• **Page extract**:
==============================
Lab 02-01: Computing Rigid Body Forces
Objectives​
- Calculate forces and moments on rigid bodies
- Understand the relationship between forces and acceleration
- Verify Newton's second law in simulation
- Analyze contact forces in MuJoCo
Materials​
| Type | Name | Version | Tier |
|---|---|---|---|
| software | Python | 3.10+ | required |
| software | MuJoCo | 3.0+ | required |
| software | NumPy | 1.24+ | required |
Instructions​
Step 1: Create a Simple Rigid Body​
import mujoco
import numpy as np
# Create a simple box model
box_xml = """
<mujoco>
<option gravity="0 0 -9.81" timestep="0.001"/>
<worldbody>
<light diffuse="1 1 1" pos="0 0 3"/>
<geom type="plane" size="5 5 0.1" rgba="0.8 0.8 0.8 1"/>
<body name="box" pos="0 0 2">
<joint type="free"/>
<geom type="box" size="0.2 0.2 0.2" mass="1.0" rgba="0.2 0.6 0.8 1"/>
</body>
</worldbody>
</mujoco>
"""
model = mujoco.MjModel.from_xml_string(box_xml)
data = mujoco.MjData(model)
print(f"Box mass: {model.body_mass[1]:.2f} kg")
print(f"Gravity: {model.opt.gravity}")
print(f"Expected weight: {model.body_mass[1] * abs(model.opt.gravity[2]):.2f} N")
Verification: Box mass should be 1.0 kg, weight should be 9.81 N.
Step 2: Analyze Free Fall​
# Reset and let the box fall
mujoco.mj_resetData(model, data)
# Record trajectory during free fall
times = []
heights = []
velocities = []
accelerations = []
prev_vel = 0
dt = model.opt.timestep
for i in range(500): # 0.5 seconds
mujoco.mj_step(model, data)
times.append(data.time)
heights.append(data.qpos[2]) # z position
vel = data.qvel[2] # z velocity
velocities.append(vel)
==============================
• **Exercise directions**: Check these statements against the lab on rigid body forces. For each, answer yes if it agrees with the lab or no if it does not, and quote the words that decide it. (a) NumPy is an optional piece of software for this lab. (b) The weight of the box should be 9.81 N. (c) The free fall loop covers 5 seconds.

• **Data below**:
==============================
Mg₅VO₆ (P4/mmm, No. 123); ML-r2SCAN; total (electronic + ionic) dielectric constant: 9.4
ZnGaAg₃Ir₃ (Cc, No. 9); ML-r2SCAN, quasi-harmonic to first order; r²SCAN orientation-averaged coefficient of linear thermal expansion at 300 K: 12.0 ppm/K
ZnGa₂Te₄ (I4̄, No. 82); ML-r2SCAN; total (electronic + ionic) dielectric constant: 11.5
==============================
• **Response for this exercise**:
(a) No: "| software | NumPy | 1.24+ | required |"
(b) Yes: "weight should be 9.81 N"
(c) No: "for i in range(500): # 0.5 seconds"